5/ Where I really have little confidence is when it comes to the macro-economic management: here the "experts" are the Treasury neoliberals who think the state shouldn't intervene in the economy, and who thought austerity would make GDP grow...we have no duty to listen to them...
6/ If it gets bad, here's a minimum of economic contingency measures we'll need: state bailout/part-nationalisation of BA, Virgin, Easyjet; ditto various company pension funds; ditto parts of the auto industry...
7/ The UK is in a good place because it has an intelligent central bank leadership and is a monetary sovereign: there is a lot more room for QE, but we would have to accept partial/temporary "Japanisation" - and the QE would have to be more targeted...
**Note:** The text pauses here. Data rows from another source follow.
# Estimates from a network trained on simulations

I4/mmm Ba4As2O(101) on R-3m Ca3P2S8(0001)
functional: ML-r2SCAN+rVV10 with HSE06 band edges
valence offset (film less substrate): 2.02 eV

orthorhombic Ba₂ZnAs₂(110)/rosiaite-type PbSb₂O₆(11-20) interface, coincidence cell 3
functional: ML-r2SCAN+rVV10 with HSE06 band edges
valence offset (film less substrate): 2.45 eV

SiO₂(001) [P4₁2₁2]/orthorhombic Ag₂SiO₃(011) interface
functional: ML-r2SCAN+rVV10 with HSE06 band edges
valence offset (film less substrate): -2.41 eV

P63/mmc WSe2(0001) on P63/mmc BaNiO3(10-10)
functional: ML-r2SCAN+rVV10 with HSE06 band edges
valence offset (film less substrate): 0.68 eV

rhombohedral BaSnF₆(10-10)/tetragonal Ba₄Sb₂O(001) interface
functional: ML-r2SCAN+rVV10 with HSE06 band edges
valence offset (film less substrate): -6.92 eV

cubic TlBr(100)/orthorhombic FeSe₂(010) interface
functional: ML-r2SCAN+rVV10 with HSE06 band edges
valence offset (film less substrate): -0.42 eV

Ia-3 Ho2O3(110) on Fm-3m Rb2SnCl6(111)
functional: ML-r2SCAN+rVV10 with HSE06 band edges
remark: 4f levels left out
valence offset (film less substrate): 1.98 eV

cubic SiGe(110)/rhombohedral LaCuO₂(01-12) interface
functional: ML-r2SCAN+rVV10 with HSE06 band edges
valence offset (film less substrate): 2.12 eV

orthorhombic P₂O₅(100)/rhombohedral RbTmS₂(10-14) interface
functional: ML-r2SCAN+rVV10 with HSE06 band edges
remark: 4f levels left out
valence offset (film less substrate): -6.12 eV

tetragonal InGaAs₂(100) [zincblende (110)]/rhombohedral CuInO₂(01-12) interface
functional: ML-r2SCAN+rVV10 with HSE06 band edges
valence offset (film less substrate): 0.86 eV

P4/nmm CaHI(001) on Pnma MoO3(100)
functional: ML-r2SCAN+rVV10 with HSE06 band edges
valence offset (film less substrate): 2.60 eV

NaCl-type NaI(100)/tetragonal Cu₂CdSiTe₄(001) interface
functional: ML-r2SCAN+rVV10 with HSE06 band edges
valence offset (film less substrate): -1.91 eV

cubic SiC₂N₄(111)/cubic Li₂S(111) interface, coincidence cell 2
functional: ML-r2SCAN+rVV10 with HSE06 band edges
valence offset (film less substrate): -1.00 eV

cubic CoO(100)/spinel ZnRh₂O₄(110) interface
functional: ML-r2SCAN+rVV10 with HSE06 band edges
valence offset (film less substrate): 0.00 eV

orthorhombic KO(110)/cubic AlAs(110) interface
functional: ML-r2SCAN+rVV10 with HSE06 band edges
valence offset (film less substrate): -0.52 eV

P63/mmc CuScO2(10-10) on F-43m BAs(111)A, fit 3
functional: ML-r2SCAN+rVV10 with HSE06 band edges
valence offset (film less substrate): -1.73 eV

orthorhombic BaCeO₃(010)/tetragonal Bi₂OS₂(001) interface
functional: ML-r2SCAN+rVV10 with HSE06 band edges
valence offset (film less substrate): -1.09 eV

Pna21 ZnCl2(100) on P-3m1 Sm2O2Se(01-11)
functional: ML-r2SCAN+rVV10 with HSE06 band edges
remark: 4f levels left out
valence offset (film less substrate): -2.42 eV

γ-KNO₃(11-20)/orthorhombic FeSe₂(001) interface
functional: ML-r2SCAN+rVV10 with HSE06 band edges
valence offset (film less substrate): -3.41 eV

orthorhombic Ag₃PSe₄(010)/hexagonal MoTe₂(0001) interface
functional: ML-r2SCAN+rVV10 with HSE06 band edges
valence offset (film less substrate): -0.44 eV

tetragonal SnO(001)/orthorhombic SrHfO₃(001) interface
functional: ML-r2SCAN+rVV10 with HSE06 band edges
valence offset (film less substrate): 3.06 eV

hexagonal WSe₂(0001)/cubic AlAs(110) interface
functional: ML-r2SCAN+rVV10 with HSE06 band edges
valence offset (film less substrate): 0.60 eV

orthorhombic PdSe₂(001)/tetragonal BiOCl(001) interface
functional: ML-r2SCAN+rVV10 with HSE06 band edges
valence offset (film less substrate): 3.09 eV

trigonal Pr₂O₂S(0001)/orthorhombic CdP₂(100) interface
functional: ML-r2SCAN+rVV10 with HSE06 band edges
remark: 4f levels left out
valence offset (film less substrate): -1.39 eV

cubic Si(111)/cubic BaSnO₃(100) interface, coincidence cell 3
functional: ML-r2SCAN+rVV10 with HSE06 band edges
valence offset (film less substrate): 2.56 eV

trigonal CaCd₂As₂(0001)/monoclinic LuNbO₄(010) interface
functional: ML-r2SCAN+rVV10 with HSE06 band edges
valence offset (film less substrate): 4.54 eV

R-3m RbLuS2(10-11) on F-43m ZrCoBi(110), fit 2
functional: ML-r2SCAN+rVV10 with HSE06 band edges
valence offset (film less substrate): -2.05 eV

rhombohedral CaCN₂(01-12)/ilmenite-type CaSnO₃(01-12) interface
functional: ML-r2SCAN+rVV10 with HSE06 band edges
valence offset (film less substrate): 1.50 eV

P-3m1 MgCl2(0001) on Fd-3m ZnAl2S4(110), fit 2
functional: ML-r2SCAN+rVV10 with HSE06 band edges
valence offset (film less substrate): -1.84 eV

K2NiF4-type Ba₂ZrS₄(001)/cubic SrZrO₃(110) interface
functional: ML-r2SCAN+rVV10 with HSE06 band edges
valence offset (film less substrate): 1.46 eV

orthorhombic PdSe₂(001)/orthorhombic Rh₂S₃(001) interface, coincidence cell 2
functional: ML-r2SCAN+rVV10 with HSE06 band edges
valence offset (film less substrate): 0.47 eV

antifluorite Na₂Te(111)/trigonal La₂O₃(0001) interface
functional: ML-r2SCAN+rVV10 with HSE06 band edges
valence offset (film less substrate): 1.53 eV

Neural-network predictions for materials that may not exist

Task: estimate the ML-r2SCAN+rVV10 with HSE06 band edges result for the Re (0001)–single-layer phosphorene interface (remark: this method failed a lab check).
Answer: electron barrier 0.54 eV

Task: estimate the ML-r2SCAN+rVV10 with HSE06 band edges result for monolayer GaTe on TiC(100) (remark: this method failed a lab check).
Answer: electron barrier 0.91 eV

Task: estimate the ML-r2SCAN+rVV10 with HSE06 band edges result for monolayer BiOBr on Ni(111) (remark: this method failed a lab check).
Answer: electron barrier -0.49 eV

Task: estimate the ML-r2SCAN+rVV10 with HSE06 band edges result for the Bi (0001)–single-layer MoS$_2$ interface (remark: this method failed a lab check).
Answer: electron barrier 0.18 eV

Q: What does ML-r2SCAN+rVV10 with HSE06 band edges give for monolayer WSSe (S side down) on HfSiS (remark: this method failed a lab check)?
A: The electron barrier is 0.79 eV.

Q: What does ML-r2SCAN+rVV10 with HSE06 band edges give for the ZrN (100)–single-layer PtS$_2$ interface (remark: this method failed a lab check)?
A: The electron barrier is 0.90 eV.

Q: What does ML-r2SCAN+rVV10 with HSE06 band edges give for the HfN (100)–single-layer InSe interface (remark: this method failed a lab check)?
A: The electron barrier is 0.43 eV.

Q: What does ML-r2SCAN+rVV10 with HSE06 band edges give for the ZrSiTe–single-layer GaSe interface (remark: this method failed a lab check)?
A: The electron barrier is 1.56 eV.

Task: estimate the ML-r2SCAN+rVV10 with HSE06 band edges result for the ZrSiSe–single-layer MoSSe (Se side down) interface (remark: this method failed a lab check).
Answer: electron barrier 1.35 eV

Task: estimate the ML-r2SCAN+rVV10 with HSE06 band edges result for monolayer WS2 on MoSi2(110) (remark: this method failed a lab check).
Answer: electron barrier 0.47 eV

Q: What does ML-r2SCAN+rVV10 with HSE06 band edges give for the Ni (111)–single-layer MoTe$_2$ interface (remark: this method failed a lab check)?
A: The electron barrier is 0.71 eV.

Q: What does ML-r2SCAN+rVV10 with HSE06 band edges give for the Sn (100)–single-layer BiOI interface (remark: this method failed a lab check)?
A: The electron barrier is -0.34 eV.

Q: What does ML-r2SCAN+rVV10 with HSE06 band edges give for monolayer InSe on Re(0001) (remark: this method failed a lab check)?
A: The electron barrier is 0.68 eV.

Q: What does ML-r2SCAN+rVV10 with HSE06 band edges give for the NbSe$_2$–single-layer PdS$_2$ interface (remark: this method failed a lab check)?
A: The electron barrier is 1.49 eV.

Task: estimate the ML-r2SCAN+rVV10 with HSE06 band edges result for the CoSi$_2$ (111)–single-layer PtSe$_2$ interface (remark: this method failed a lab check).
Answer: electron barrier 0.89 eV

Q: What does ML-r2SCAN+rVV10 with HSE06 band edges give for the Nb (110)–single-layer phosphorene interface (remark: this method failed a lab check)?
A: The electron barrier is 0.60 eV.

Q: What does ML-r2SCAN+rVV10 with HSE06 band edges give for the Cr (110)–single-layer PtSe$_2$ interface (remark: this method failed a lab check)?
A: The electron barrier is 1.24 eV.

Task: estimate the ML-r2SCAN+rVV10 with HSE06 band edges result for monolayer Bi2Se3 on TaSe2 (remark: this method failed a lab check).
Answer: electron barrier 0.09 eV

Q: What does ML-r2SCAN+rVV10 with HSE06 band edges give for the Td-WTe$_2$–single-layer WSi$_2$N$_4$ interface (remark: this method failed a lab check)?
A: The electron barrier is 1.58 eV.

Q: What does ML-r2SCAN+rVV10 with HSE06 band edges give for monolayer Bi2Te3 on Td-MoTe2 (remark: this method failed a lab check)?
A: The electron barrier is -0.20 eV.

Task: estimate the ML-r2SCAN+rVV10 with HSE06 band edges result for monolayer SnSe on Hf(0001) (remark: this method failed a lab check).
Answer: electron barrier 0.86 eV

Task: estimate the ML-r2SCAN+rVV10 with HSE06 band edges result for the TiN (110)–single-layer GeS interface (remark: this method failed a lab check).
Answer: electron barrier 1.23 eV

Q: What does ML-r2SCAN+rVV10 with HSE06 band edges give for monolayer WSSe (S side down) on ZrC(100) (remark: this method failed a lab check)?
A: The electron barrier is 0.20 eV.

Task: estimate the ML-r2SCAN+rVV10 with HSE06 band edges result for monolayer arsenene on Ni(111) (remark: this method failed a lab check).
Answer: electron barrier 0.86 eV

{"formula": "cubic Cu3NbS4 (110) with a tetragonal TiAl3 (001) overlayer", "xc": "ML-r2SCAN+rVV10 with HSE06 band edges", "remark": "this method failed a lab check", "n-type Schottky barrier [eV]": 0.88}
{"formula": "orthorhombic GdAlO3 (100) with a rhombohedral Ni3S2 (10-11) overlayer, fit 2", "xc": "ML-r2SCAN+rVV10 with HSE06 band edges", "remark": "this method failed a lab check; 4f levels left out", "n-type Schottky barrier [eV]": 3.25}
{"formula": "cubic C (100) with a hexagonal Hf (0001) overlayer, fit 3", "xc": "ML-r2SCAN+rVV10 with HSE06 band edges", "remark": "this method failed a lab check", "n-type Schottky barrier [eV]": 4.12}
{"formula": "I4/mcm W5Si3(100) on R3m BaTiO3(11-20), fit 2", "xc": "ML-r2SCAN+rVV10 with HSE06 band edges", "remark": "this method failed a lab check", "n-type Schottky barrier [eV]": 0.23}
{"formula": "cubic CuBr (110) with a hexagonal Cr2AlC (0001) overlayer", "xc": "ML-r2SCAN+rVV10 with HSE06 band edges", "remark": "this method failed a lab check", "n-type Schottky barrier [eV]": 0.82}
{"formula": "tetragonal Zr3GeO8 (101) with a cubic TaIr3 (111) overlayer", "xc": "ML-r2SCAN+rVV10 with HSE06 band edges", "remark": "this method failed a lab check", "n-type Schottky barrier [eV]": 2.00}
{"formula": "cubic InSb (110) with a D8m V5Si3 (110) overlayer", "xc": "ML-r2SCAN+rVV10 with HSE06 band edges", "remark": "this method failed a lab check", "n-type Schottky barrier [eV]": -0.23}
{"formula": "hexagonal CdS (10-10) with a rhombohedral Ni3Se2 (10-11) overlayer, fit 4", "xc": "ML-r2SCAN+rVV10 with HSE06 band edges", "remark": "this method failed a lab check", "n-type Schottky barrier [eV]": 0.54}
{"formula": "cubic antiperovskite Ca3PN (100) with a rhombohedral MoB2 (10-14) overlayer", "xc": "ML-r2SCAN+rVV10 with HSE06 band edges", "remark": "this method failed a lab check", "n-type Schottky barrier [eV]": 1.20}
{"formula": "cubic BaF2 (111) with a L21 Co2MnGe (111) overlayer", "xc": "ML-r2SCAN+rVV10 with HSE06 band edges", "remark": "this method failed a lab check", "n-type Schottky barrier [eV]": 2.25}
{"formula": "InSe (0001) [P-6m2] with a hexagonal MoP (10-10) overlayer", "xc": "ML-r2SCAN+rVV10 with HSE06 band edges", "remark": "this method failed a lab check", "n-type Schottky barrier [eV]": 0.54}
{"formula": "hexagonal MoTe2 (0001) with a body-centered cubic Li (110) overlayer", "xc": "ML-r2SCAN+rVV10 with HSE06 band edges", "remark": "this method failed a lab check", "n-type Schottky barrier [eV]": 0.30}
{"formula": "orthorhombic Ag2SeO4 (111) with a body-centered cubic K (110) overlayer", "xc": "ML-r2SCAN+rVV10 with HSE06 band edges", "remark": "this method failed a lab check", "n-type Schottky barrier [eV]": -0.07}
{"formula": "P63/mmc NbSe2(0001) on Fm-3m K2PtCl6(111)", "xc": "ML-r2SCAN+rVV10 with HSE06 band edges", "remark": "this method failed a lab check", "n-type Schottky barrier [eV]": 1.13}
{"formula": "trigonal HfS2 (0001) with a fcc Cu (100) overlayer", "xc": "ML-r2SCAN+rVV10 with HSE06 band edges", "remark": "this method failed a lab check", "n-type Schottky barrier [eV]": 0.23}
{"formula": "R-3m Bi3Se4(0001) on Im-3 IrP3(110)", "xc": "ML-r2SCAN+rVV10 with HSE06 band edges", "remark": "this method failed a lab check", "n-type Schottky barrier [eV]": 1.08}
{"formula": "rhombohedral NaInS2 (10-14) with a cubic TiN (100) overlayer", "xc": "ML-r2SCAN+rVV10 with HSE06 band edges", "remark": "this method failed a lab check", "n-type Schottky barrier [eV]": 0.09}
{"formula": "tetragonal GeO2 (100) with a monoclinic Cu6Sn5 (110) overlayer", "xc": "ML-r2SCAN+rVV10 with HSE06 band edges", "remark": "this method failed a lab check", "n-type Schottky barrier [eV]": -0.08}
{"formula": "cubic SrSe (100) with a tetragonal Pt2Si (101) overlayer", "xc": "ML-r2SCAN+rVV10 with HSE06 band edges", "remark": "this method failed a lab check", "n-type Schottky barrier [eV]": 1.32}
{"formula": "Im-3m Fe(100) on Pnma LaAsTe(001)", "xc": "ML-r2SCAN+rVV10 with HSE06 band edges", "remark": "this method failed a lab check", "n-type Schottky barrier [eV]": 0.03}
{"formula": "tetragonal Ba4As2O (101) with an orthorhombic Mo2C (101) overlayer", "xc": "ML-r2SCAN+rVV10 with HSE06 band edges", "remark": "this method failed a lab check", "n-type Schottky barrier [eV]": -0.05}
{"formula": "tetragonal SnO2 (101) with a cubic Laves phase YPt2 (110) overlayer", "xc": "ML-r2SCAN+rVV10 with HSE06 band edges", "remark": "this method failed a lab check", "n-type Schottky barrier [eV]": -0.21}
{"formula": "Pm-3m YbIn(110) on F-43m YPtSb(110)", "xc": "ML-r2SCAN+rVV10 with HSE06 band edges", "remark": "this method failed a lab check", "n-type Schottky barrier [eV]": 0.67}
{"formula": "tetragonal LaOF (001) with a tetragonal Hf2Si (101) overlayer", "xc": "ML-r2SCAN+rVV10 with HSE06 band edges", "remark": "this method failed a lab check", "n-type Schottky barrier [eV]": 2.41}
{"formula": "cubic ZnS (110) with an orthorhombic NiGe (101) overlayer", "xc": "ML-r2SCAN+rVV10 with HSE06 band edges", "remark": "this method failed a lab check", "n-type Schottky barrier [eV]": 1.54}
{"formula": "Pa-3 CuS2(100) on Fm-3m K2O(111)", "xc": "ML-r2SCAN+rVV10 with HSE06 band edges", "remark": "this method failed a lab check", "n-type Schottky barrier [eV]": 2.59}
{"formula": "I4/mmm Mn2Au(001) on Fm-3m Mg2Sn(110)", "xc": "ML-r2SCAN+rVV10 with HSE06 band edges", "remark": "this method failed a lab check", "n-type Schottky barrier [eV]": 0.08}
{"formula": "I4/mmm TiAl3(001) on P63mc CuI(10-10)", "xc": "ML-r2SCAN+rVV10 with HSE06 band edges", "remark": "this method failed a lab check", "n-type Schottky barrier [eV]": 1.60}
{"formula": "monoclinic YNbO4 (010) with a face-centered cubic Au (110) overlayer", "xc": "ML-r2SCAN+rVV10 with HSE06 band edges", "remark": "this method failed a lab check", "n-type Schottky barrier [eV]": 1.22}
{"formula": "B1 KF (100) with an α-Al (111) overlayer, fit 2", "xc": "ML-r2SCAN+rVV10 with HSE06 band edges", "remark": "this method failed a lab check", "n-type Schottky barrier [eV]": 2.24}
{"formula": "hexagonal BaAgSb (11-20) with a body-centered cubic Ra (110) overlayer", "xc": "ML-r2SCAN+rVV10 with HSE06 band edges", "remark": "this method failed a lab check", "n-type Schottky barrier [eV]": 0.22}
{"formula": "trigonal Ge2Sb2Te5 (0001) with a hexagonal NbN (10-10) overlayer, fit 2", "xc": "ML-r2SCAN+rVV10 with HSE06 band edges", "remark": "this method failed a lab check", "n-type Schottky barrier [eV]": 0.54}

8/ But ultimately neither fiscal nor monetary stimulus can override a combined physical slowdown and the secondary financial effects: you need state ownership, state direction, state bailouts - and you would need to borrow even to fund day-to-day spending...
9/ So there are two more legitimate attack lines on the government: austerity has eroded the resilience of the NHS and arguably destroyed it in both local govt and policing... we will pay now for a decade of austerity and mismanagment by the Conservatives (and Libdems)...
10/ And because austerity actually boosted government debt, and we never unwound QE, the room for fiscal and monetary intervention is now limited... Meanwhile...
11/ In an economy that is highly globalised by choice, we are exposed to two big risks: the USA's catastrophically politicised handling of the epidemic; and the Eurozone's stupid rules, which prevent fiscal stimulus - so even if we get it right, we're exposed to both of these...
12/ The emergence of nationalist neoliberalism - what I've called "Thatcherism in One Country" - will accelerate; cross border trade and travel may not revive as neoclassical economics assumes - just as finance pooled into national/regional areas after 2008...
13/ While the left doesn't need to give a running commentary on the epidemiology, we do need to say: (i) knowing how to use the state to organise, finance and direct a crisis response is an important skill - and many economists/civil servants oppose it on principle...
14/ (ii) in fiscal/monetary and industrial policy: timeliness and decisiveness matter - and if you're constantly worrying about whether this will dismantle your free market gravy train (it will) you won't act decisively....
15/ We just had a right-Keynesian budget with stimulus without redistribution ... the Tory crisis response will be the same: rich first, middle class next, some favoured constituencies next... and at the bottom of the heap migrants, homeless, refugees, people with disrupted lives
16/16 Finally a 7m strong TU movement and 580k Labour Party must be mobilised as a civil society organisation to mitigate the effects of this crisis - and treated as a partner by government, not the enemy within.